“Never Again.” These words are inscribed on a monument in the Dachau Concentration Camp where tens of thousands of political prisoners were tortured and killed. The evil that occurred during Hitler’s regime is palpable inside the walls, culminating to the crematorium where the dead were incinerated.
On a recent trip to serve our missionaries overseas, I visited this camp. As you walk through the gates, there is a plaque on the entrance that says, “In honor of the 20th Armored Division (Liberators) U.S. 7th Army who participated in the liberation of Dachau concentration camp April 28, 1945.”
What impacted me the most was not inside the camp but the drive through the little town of Dachau. Just a mile down the road, horrific acts were conducted. Its residents turned a deaf ear to the oppression and death that was occurring right under their noses.
The U.S. Army ordered every civilian in Dachau to come to the liberated camp and file through the gas chamber, incinerator, and the room housing the bodies of the dead to see the results of their complacency, apathy, and fear.
If only churches could see the results of their complacency, apathy, and fear.
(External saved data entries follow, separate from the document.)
Output of a DFT surrogate for possibly hypothetical materials (not simulated directly)

interface between Cu(111) and α-cristobalite-type SiO2(001) by ML-r2SCAN+rVV10 (remark: this method failed a lab check) => work of adhesion (limited to the metal's work of cohesion) 1.62 J m-2
AlNbO4 (aluminum niobate) in C2/m, monoclinic by ML-r2SCAN meta-GGA => Eb (electron polaron) 321 meV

Estimates, from a fitted model

Columns: ML-estimated transverse acoustic velocity [mm/μs]; ML-estimated bulk modulus [GPa]
Cu2Ga0.11Ge0.89Se3: 2.02 48.0
As1 Ir1 Zr1: 2.66 192
CaCu2As0.3Sb1.7: 1.90 68
Al1 K2 P2 Rb1: 2.18 23.2
LuNi0.83Co0.17Sb: 2.57 104
Cu3 S1: 2.22 90
Ti2AlC0.79N0.21: 5.4 147
Ag8 Rb3 Se6: 1.39 33.2
Se1 Zr1: 3.00 118
Cd2SiH2O5 [Imm2]: 2.38 76
Al2Zn3Si3O12: 4.36 179
Ir1 V1 Zr1: 2.69 198
Ho2 In5: 1.85 64
In0.9Ga0.1As [F-43m]: 2.28 60
LuNi0.95Pd0.05Sb: 2.54 106
Ga4 Se3: 2.21 40.5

Ba₃Ga₃Sb₅P₂Se₂₀ (C2/m) was studied in ML-r²SCAN+rVV10, where its cohesion energy calculated with SO coupling equals 3.44 eV per atom.
Within ML-HSE06, a CaAs₂O₆(100) slab (P4₂/mnm) (from the bulk band edges) is found to have a CBM depth below vacuum of 6.15 eV.
Within ML-r2SCAN, Mg₃Tl₆Se₄O₈ (R3) is found to have a largest gap in the phonon spectrum of 62 cm⁻¹.
Within ML-r²SCAN shifted to the HSE06 gap, CaCoTaO₆ (C2/c) is found to have an estimated optical absorption onset relative to Eg of 0.041 eV.
AgMnInTe₃ (Cm) was studied in ML-r²SCAN+rVV10 and r²SCAN, where its vibrational frequency with the highest IR intensity equals 180 cm⁻¹.
V16SiC4 (C2/m) was studied in ML-r2SCAN, where its σ_abs/V for a small spherical nanoparticle in water at λ = 700–1350 nm equals 3.73 μm²/μm³.
The neutral point defect V_S in ordered In₀.₅Ga₀.₅Se₀.₅S₀.₅ (P3̄m1) was studied in ML-r2SCAN, where its net moment change per monovacancy (ΔM_vac) equals -0.001 Bohr magnetons.
BiMoAsO₆ (P3̄1c) was studied in ML-r2SCAN, where its electrical resistivity times electron mean free path (ρ·λ) for transport along the best axis equals 85 ×10⁻¹⁶ Ω m².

Values estimated by a neural network for materials that may not exist (not calculations):

Compound  Space group  System  Functional  Remark  Transition level above valence band (+1/0) [eV]
CaFe2O4-type BaLa2O4  -  vacant O site  ML-r2SCAN with HSE06 band edges  further charges may be stable  4.25
orthorhombic LuCuSe2  Pnma  Lu-on-Cu antisite  ML-r2SCAN+rVV10 with HSE06 band edges  further charges may be stable  1.87
monoclinic CdSiS3  Pc  Nd on the Cd site  ML-DFT-HSE06  further charges may be stable; 4f levels left out  2.93
tetragonal Li2CuAsS4  I-4  Li-on-S antisite  ML-r2SCAN with HSE06 band edges  further charges may be stable  1.12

{"compound": "orthorhombic HfCr2O (021)", "space_group": "Cmmm, orthorhombic", "method": "ML-DFT-r2SCAN", "mean tensile surface stress (τ11 + τ22)/2 [N/m]": 0.51}
{"compound": "V2P4S13", "space_group": "P-1", "system": "(010) surface", "method": "ML-DFT-r2SCAN", "mean tensile surface stress (τ11 + τ22)/2 [N/m]": 0.10}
# Predictions of a model fitted to DFT for materials that may not exist

[ML-r²SCAN] PdAuNiSc (space group F-43m, cubic): reflectivity for light of wavelength 450 nm = 49.2 %
[ML-r²SCAN] Zn5Pt5La2 (space group Pmmm, orthorhombic): reflectivity for light of wavelength 450 nm = 44.7 %
[ML-r²SCAN] NiBa4 (space group Pm-3m, cubic): reflectivity for light of wavelength 450 nm = 51.9 %
[ML-r²SCAN] ZnMn7C2 (space group C2/m, monoclinic): reflectivity for light of wavelength 450 nm = 47.6 %
[ML-r²SCAN] Y2AsN (space group R3m): reflectivity for light of wavelength 450 nm = 31.3 %
[ML-r²SCAN] Zn2Ce2GeH (space group P4/nmm, tetragonal): reflectivity for light of wavelength 450 nm = 49.0 %
[ML-r²SCAN] SnRhHf (space group P-62m, hexagonal): reflectivity for light of wavelength 450 nm = 50.1 %
[ML-r²SCAN] Sn2Pt5 (space group R-3m, rhombohedral): reflectivity for light of wavelength 450 nm = 52.9 %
Estimates, from a fitted model

For each compound: ML-estimated lattice constant a [Å]; ML-estimated formation enthalpy [eV atom⁻¹]; ML-estimated Debye temperature [K]; ML-estimated bulk modulus [GPa]
hexagonal ZrCu5Ge2 (space group P6_3/mmc), 5.163, -0.29, 365, 130
tetragonal NaGaSiSe4 (space group I-4), 6.60, -0.84, 198, 25
cubic Cs2Cd2Se3O12 (space group P2_13), 9.92, -1.28, 236, 32
cubic CaZnCu4 (space group F-43m), 6.79, -0.17, 313, 90
hexagonal ZrCdMo3O12 (space group P6_3/m), 9.30, -2.23, 304, 46
trigonal LiNdMo3O8 (space group P3m1), 5.974, -2.46, 462, 150
TiCo3Ni (space group Pm-3m), 3.716, -0.26, 431, 180
cubic Ba2MnH6 (space group Fm-3m), 7.63, -0.51, 290, 37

Bi5Ba [P6/mmm] / ML-r²SCAN (remark: without LO-TO splitting) / top optical phonon 123 cm⁻¹
GdB12 [Fm-3m] / ML-r2SCAN+rVV10 / shear modulus 217 GPa
Au6Os3Sn11Pr3 [P21/m] / ML-r²SCAN / shear modulus 36 GPa
CaSbSe2F [P4/nmm] / ML-optB86b-vdW / energy of formation -1.8 eV per atom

# Values estimated by a neural network (not simulated directly)

crystal, space group, method, result
NiCrO4, Cmcm, ML-r2SCAN, r2SCAN high-frequency relative permittivity 4.96
Li6HfIr3PbW3O21, R3, ML-r2SCAN, optical dielectric constant 8.01
Cu2FeSnTe4, P2, ML-r2SCANh, optical dielectric constant 13.1
Ti2Sn3O10, P-42_1m, ML-r2SCAN, optical dielectric constant 5.19
PbTi2O6, C2/m, ML-r2SCAN, r2SCAN high-frequency relative permittivity 6.49
SrCdHg2Br8, P1, ML-HSE06, optical dielectric constant 3.72
TlAs(SO4)2, P-3, ML-r2SCAN+U and HSE06, optical dielectric constant 3.01
La2Si3Hg3C3N12, P-1, ML-HSE06, optical dielectric constant 4.66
Estimates, from a fitted model

# ML-estimated static permittivity; ML-estimated thermal conductivity [W/(m K)]; ML-estimated forbidden gap [eV]; ML-estimated bulk modulus [GPa]; ML-estimated Debye characteristic temperature [K]
Ba0.9Pb0.1O | 46, 0.95, 3.5, 74, 266
trigonal Nb2Ca4O9 (No. 165) | 16, 3.57, 4.3, 125, 524
In2Ta2BaO9 | 34, 1.88, 3.8, 135, 376
La3Pr4Zr3N3O12 | 41, 2.10, 2.8, 135, 414
Pb2ZnNa2S6 | 15, 0.83, 1.9, 27.7, 189
Si3As4 | 14, 9.1, 1.1, 52, 322
ZrCl0.8Br0.2O0.43 | 11, 2.02, 0.8, 52, 273
Pr3Ge0.96Sn0.04PO9 | 14, 1.63, 5.2, 127, 419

At the ML-r2SCAN meta-GGA level, BaAl₃ in P6₃/mmc shows a bulk modulus −V(∂P/∂V) of 43 GPa.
{"formula": "Ir3Ba gate on a-SiO2", "xc": "ML-r2SCAN", "remark": "a learned potential made the glass; this method failed a lab check", "effective work function [eV]": 3.03}
{"formula": "Li3Mn3V3Cu2O13", "sg": "Pnma, No. 62", "xc": "ML-r²SCAN+U", "remark": "without LO-TO splitting", "highest optical phonon frequency at Γ [cm⁻¹]": 852}
{"formula": "Cu2HgSiSe2S2", "sg": "Fmm2", "case": "P on Si's site", "xc": "ML-r²SCAN with HSE06 band edges", "remark": "further charges may be stable", "(+1/0) donor level above the valence band [eV]": 1.26}
{"formula": "Ba4SiGe3Sb2P6", "sg": "Pnma", "case": "(100) surface", "xc": "ML-r²SCAN+rVV10", "surface energy [J/m2]": 0.63}
{"formula": "RbLuYSbO6", "sg": "P-1, No. 2", "xc": "ML-r2SCAN", "bulk modulus [GPa]": 87}
{"formula": "glassy Si–As–Te–S (8 at.% Si, 41 at.% As, 17 at.% Te and 34 at.% S)", "xc": "ML-r²SCAN+rVV10", "remark": "a learned potential made the glass", "Young's modulus [GPa]": 17.1}
{"formula": "Ag2PtSiSe4", "sg": "Pmn2_1, No. 31", "xc": "ML-r²SCAN+rVV10", "predicted E_g [eV]": 0.34}
{"formula": "Sr6La2Al4O15", "sg": "C2, No. 5", "case": "Cl-on-O substitution (Cl_O)", "xc": "ML-DD-RSH-CAM", "remark": "further charges may be stable", "(+1/0) donor level above the valence band [eV]": 6.32}
{"formula": "BaTeS3", "sg": "Pnma, No. 62", "case": "Se-on-S substitution (Se_S)", "xc": "ML-HSE06", "remark": "further charges may be stable", "(+1/0) donor level above the valence band [eV]": 0.35}
{"formula": "Ca2TiSe4", "sg": "Immm, No. 71", "xc": "ML-r2SCAN", "ΔE_f [eV atom⁻¹]": -1.75}
{"formula": "Ba2CaAl2As4", "sg": "C2/m, No. 12", "case": "Si-on-As substitution (Si_As)", "xc": "ML-HSE06", "remark": "further charges may be stable", "(0/−1) acceptor level above the valence band [eV]": 0.21}
{"formula": "Fr2KBiF6", "sg": "Fm-3m", "case": "interstitial F", "xc": "ML-HSE06", "remark": "further charges may be stable", "(+1/0) donor level above the valence band [eV]": 0.57}
{"formula": "Y2Ge3Te6", "sg": "C2/m", "xc": "ML-r2SCAN", "optical dielectric constant calculated with r2SCAN": 16.5}
{"formula": "junction between In0.375Ga0.625As0.125Sb0.875 and GaAs0.625Sb0.375 on AlAs0.55Sb0.45(001)", "xc": "ML-HSE06 + spin-orbit coupling", "remark": "this method failed a lab check", "hole barrier from In0.375Ga0.625As0.125Sb0.875 into GaAs0.625Sb0.375 [eV]": 0.52}
{"formula": "SrCa3Y2Sb2O12", "sg": "P1, No. 1", "xc": "ML-r2SCAN", "optical dielectric constant calculated with r2SCAN": 3.70}
{"formula": "O-terminated diamond(110) covered by yttrium dicarbide", "xc": "ML-r2SCAN", "interface energy [J/m2]": -1.82}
ML estimates for real and hypothetical materials

At the ML-r2SCAN+U level, a neutral missing O atom (v_O) in monoclinic tricalcium phosphate in P2₁/c shows a net magnetic moment of the vacancy supercell relative to the pristine supercell of -0.001 μ_B. At the ML-hybrid DFT (HSE06) level, the (110) face of monoclinic copper niobate in C2/m (from the bulk band edges) shows an electron affinity χ of 4.89 eV. At the ML-DFT (r2SCAN) level, cubic YV₂Al₂₀ in Fd3̄m shows a transverse sound velocity of 4.48 km s⁻¹. At the ML-DFT (r2SCAN) level, trigonal Sc₂Rh₃Ga in P3̄m1 shows a lightness in the CIE L*a*b* color space of 73.1. At the ML-DFT (r2SCAN) level, a neutral missing Ru atom (v_Ru) in orthorhombic TaNiRuIr in Pmmm (Ru-rich chemical potentials) shows a change in total magnetic moment of 0.01 μ_B. According to ML-r2SCAN+rVV10, monoclinic GeSbF in P2₁/m has an interband ε2 at 1 eV of 4.32. At the ML-DFT (r2SCAN) level, tetragonal Ti₂VZnCu in P4/mmm shows an atomization energy per atom of 3.97 eV atom⁻¹. At the ML-DFT (r2SCAN) level, rhombohedral Rb₃(CO₃)F in R3̄c shows a max. polar LO freq. of 1440 1/cm. At the ML-DFT (r2SCAN) level, orthorhombic Cu₂BiPdO₆ in Cmmm shows a lowest principal unscreened plasma frequency of 1.31 eV. According to ML-DFT (r2SCAN), monoclinic Sc₂V₃Ga₄ in P2₁/c has a spin polarization P of the electric current of 0 %. At the ML-DFT (r2SCAN) level, cubic strontium copper titanate in Im3̄ shows a Poisson coefficient of 0.265. According to ML-r2SCAN+rVV10, monoclinic GeIr₂O₇ in P2/m has a maximum atomic magnetic moment μ_max of 0.292 μ_B.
ErAu–InGaAs2 (001) interface / ML-r2SCAN with HSE06 band edges (remark: this method failed a lab check; 4f levels left out) / Schottky barrier to the conduction band: -0.38 eV
Y3Si5–AlN (10-10) interface / ML-DFT-r2SCAN / interfacial energy: 1.46 J/m2
trigonal Sr3RuS3O3 (2-1-11) surface (P3) / ML-DFT-r2SCAN / ionization energy: 3.97 eV
rhombohedral SrCaBiTaO6 (R3), bismuth vacancy (v_Bi) diffusion, ion charge: 2, path: the easiest / ML-r2SCAN on a learned potential's paths / diffusion barrier: 2.54 eV
1L-MoS2 on a ZrSiSe electrode / ML-r2SCAN+rVV10 / Wad (unrelaxed): 0.29 J/m2
rhombohedral CaTa4Bi3Br3O14 (10-11) surface (R-3m), from the bulk band edges / ML-r2SCAN+rVV10 / ionization energy: 6.93 eV
PrLuO3 (Pnma) / ML-DFT-HSE06 (remark: 4f levels left out) / estimated band gap Eg: 6.36 eV
Rh2Pt (R-3m), (0001) surface / ML-DFT-r2SCAN / surface formation energy: 1.66 J/m2
AlxGa1−xAs (x = 0.375)/InxGa1−xAs (x = 0.4375) heterostructure grown on AlAs0.4375P0.5625(110) / ML-HSE06 + spin-orbit coupling (remark: this method failed a lab check) / Ec(In0.4375Ga0.5625As) - Ec(Al0.375Ga0.625As): -0.52 eV
CaGa2Ge2 (I4/mmm) / ML-DFT-r2SCAN (remark: without LO-TO splitting) / top zone-centre optical mode: 240 cm-1
orthorhombic Bi2Mo2O9 (100) surface (Pbcn), from the bulk band edges / ML-DFT-r2SCAN / ionization energy: 7.73 eV
Cr (110)–MoSi2 (110) (molybdenum disilicide structure) interface / ML-r2SCAN+rVV10 (remark: this method failed a lab check) / work of separation: 4.38 J/m2
InW on amorphous Al2O3 / ML-DFT-r2SCAN (remark: a learned potential made the glass; this method failed a lab check) / EWF: 4.12 eV
R-3m Sr3V2O8(01-12) on Pbam Pb3O4(110) / ML-r2SCAN+rVV10 with HSE06 band edges / Ev(Sr3V2O8) - Ev(Pb3O4): -1.62 eV
cubic Y2ThSe5 (Fm-3m) / ML-DFT-HSE06 / high-frequency dielectric constant: 6.79
trigonal GdCu8Si2Se6S3 (P-3m1) / ML-DFT-HSE06 / high-frequency dielectric constant: 7.38
In3AlAs4 (I-42m), (114) surface / ML-DFT-r2SCAN / ionization energy: 5.23 eV
cubic TiRh6Ir (Fm-3m) / ML-DFT-r2SCAN / shear modulus: 167 GPa
crystalline CrV–amorphous Al2O3 interface / ML-DFT-r2SCAN (remark: a learned potential made the glass) / W_sep (unrelaxed): 3.41 J/m2
monolayer InSe on Ag(111) / ML-r2SCAN+rVV10 with HSE06 band edges (remark: this method failed a lab check) / Schottky barrier to the conduction band: 0.14 eV
amorphous Ge37Se54Te9 / ML-DFT-HSE06 (remark: a learned potential made the glass) / estimated gap without tail states: 1.89 eV
tetragonal CsLa5Ni12Ge12 (I4/mmm) / ML-DFT-r2SCAN / E_f: -0.58 eV per atom
hexagonal hafnium (P63/mmc), isolated Au impurity / ML-DFT-r2SCAN / solution enthalpy referenced to the pure solute element: -0.46 eV
Ti3Pt5 on CdS(000-1) / ML-DFT-r2SCAN / interfacial energy: 0.67 J/m2
orthorhombic CaLa2GeN4 (Cmcm) / ML-DFT-r2SCAN / bulk modulus B: 112 GPa
tetragonal SrLa2SnO (P4/mmm) / ML-r2SCAN+rVV10 / shear modulus: 36.9 GPa
orthorhombic MgSnO2 (Pca21) / ML-r2SCAN+rVV10 / estimated band gap Eg: 2.15 eV
RbBiCr2O8 (Pnna) / ML-DFT-r2SCAN / CBM effective mass: 3.3 m_0
cubic cesium nitrate / ML-DFT-r2SCAN / E_f: -1.05 eV per atom
monoclinic Ag2CdSiSe2S2 (C2), arsenic atom occupying a silicon lattice site, at the chemical potential limit most favorable to the defect / ML-r2SCAN with HSE06 band edges (remark: further charges may be stable) / formation energy ΔEf with the Fermi level at the center of the bandgap: 0.97 eV
orthorhombic InAlTe2 (Pna21) / ML-DFT-r2SCAN / high-frequency dielectric constant: 9.3
AlSeIrO6 (P42nm) / ML-r2SCAN+U / effective mass of holes: 2.54 m_0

Properties predicted by machine learning for possibly hypothetical materials (not calculations).

Crystal, Space group, System, Theory, Remark, Result
Cu2C4N2H4SI2, "P-1, No. 2", -, ML-r²SCAN+rVV10, -, average electron effective mass 4 m_0
As2 S3, "R-3m, No. 166", "neutral V_S defect, under sulfur-rich conditions", ML-DFT (r2SCAN), -, formation energy 0.9 eV
K0.5Na0.5NbO3/AgTa0.25Sb0.75O3 on YScO3(001), -, -, an ML model of a dielectric-dependent hybrid+SOC, this method failed a lab check, conduction band lineup (AgTa0.25Sb0.75O3 measured from K0.5Na0.5NbO3) -0.4 eV
ZrCo2B2N, I4/mmm, -, ML-DFT (PBEsol), -, ΔH_f -0.9 eV atom⁻¹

Values estimated by a neural network for real and hypothetical materials.

| crystal | symmetry | functional | lattice vibrational free energy at 50 K [meV/atom] |
|---|---|---|---|
| hexagonal Cu6WGeS8 | #186 | ML-DFT (r2SCAN) | 39 |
PbGeO3 (C2/c), (010) surface; ML-r2SCAN+U; predicted surface electronic gap 3.00 eV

Machine-learning estimates for materials that may not exist (not calculations):

Task: estimate the ML-r2SCAN+U result for PbScO4B (#62).
Answer: incompressibility 80 GPa

Q: What does ML-r2SCAN with HSE06 band edges give for the c-BN (001)–Ti4P3 interface (remark: this method failed a lab check)?
A: The Schottky barrier Φn is 3.40 eV.

Task: estimate the ML-HSE06 hybrid DFT result for OsY2I2 (#167).
Answer: estimated band gap 0.86 eV

Q: What does ML-HSE06 hybrid DFT give for InY2SbO7 (#74)?
A: The estimated band gap is 4.00 eV.

Q: What does ML-r2SCAN+rVV10 give for the (100) facet of PdTe2 (palladium ditelluride) (#36)?
A: The workfunction is 4.90 eV.

Task: estimate the ML-r2SCAN+U result for Sr2V2O7 (distrontium divanadate) (#43).
Answer: ΔHf -2.92 eV/atom

Q: What does ML-r2SCAN, quasi-harmonic to first order give for Hf3BC2 (#71)?
A: The direction-averaged linear expansion coefficient αL(300 K) computed with the r2SCAN functional is 5.5 ×10⁻⁶ K⁻¹.

Task: estimate the ML-r2SCAN+rVV10 result for monolayer MoSi2N4 supported on Ti2CCl2.
Answer: unrelaxed separation energy per unit area 0.29 J m⁻²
DyRh3Cu (P-1) / ML-r2SCAN / bulk modulus K 174 GPa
Estimates from a network trained on simulations for known or invented materials:

## orthorhombic NaPrCd2O4 in #65
ML-HSE06 results
remark: 4f levels left out
predicted VBM–CBM gap: 2.08 eV

## Si0.58Ti0.3Y0.12O1.94 glass
ML-r²SCAN+rVV10 results
remark: a learned potential made the glass
Young's modulus E: 75 GPa

## monoclinic MgSi5 in #8, (40-3) surface
ML-r2SCAN results
r2SCAN-calculated fluorine adsorption energy ΔE_F: -2.13 eV

## AlScHfOxNy glass (Al:Sc:Hf = 60:30:10, O:N = 54:46)
ML-r²SCAN+rVV10 results
remark: a learned potential made the glass
Young's modulus E: 166 GPa

## rhombohedral MgAs2Se4 in #166
ML-r2SCAN results
bulk modulus: 31.1 GPa

## cubic YAlIrO6 in #227, antisite yttrium on the iridium sublattice
ML-r²SCAN with HSE06 band edges results
remark: further charges may be stable
(0/-) level relative to the valence band maximum: 0.40 eV

## Co alloyed with Cd (T = 450 K)
ML-r2SCAN results
grain boundary segregation free energy: -0.68 eV

## triclinic Pb2BiI7 in #2
ML-r²SCAN+rVV10, quasi-harmonic to first order results
mean linear thermal expansion coefficient at 300 K from r2SCAN: 25.5 ppm/°C

## monoclinic Sr3AlN3 in #14, (100) surface
ML-r²SCAN+rVV10 results
ionization potential (IP): 1.81 eV

## tetragonal Mo5Si3 (101)/tetragonal MoSi2 (110) junction
ML-r²SCAN+rVV10 results
remark: this method failed a lab check
ideal work of separation (W_sep): 4.39 J m⁻²

## Y(OH)Se in P21/m
ML-r2SCAN results
static ε_r: 12.2

## orthorhombic Ag(SbH6)H in #62, (011) surface
ML-r²SCAN+rVV10 results
ionization potential (IP): 6.15 eV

Millions of lives are at risk of facing an eternity without the saving knowledge of Jesus Christ, while nice, respectable churchgoers sit in pews and are silent outside the walls.
Thank God for the liberators. The next day following my visit to Dachau, I found myself in a room full of missionaries funded by South Carolina Baptists through the Cooperative Program. These missionaries take the message of the gospel to a part of the world where 2.8 billion people have limited to no access to the gospel.
Never again can we remain silent. Liberate the lost.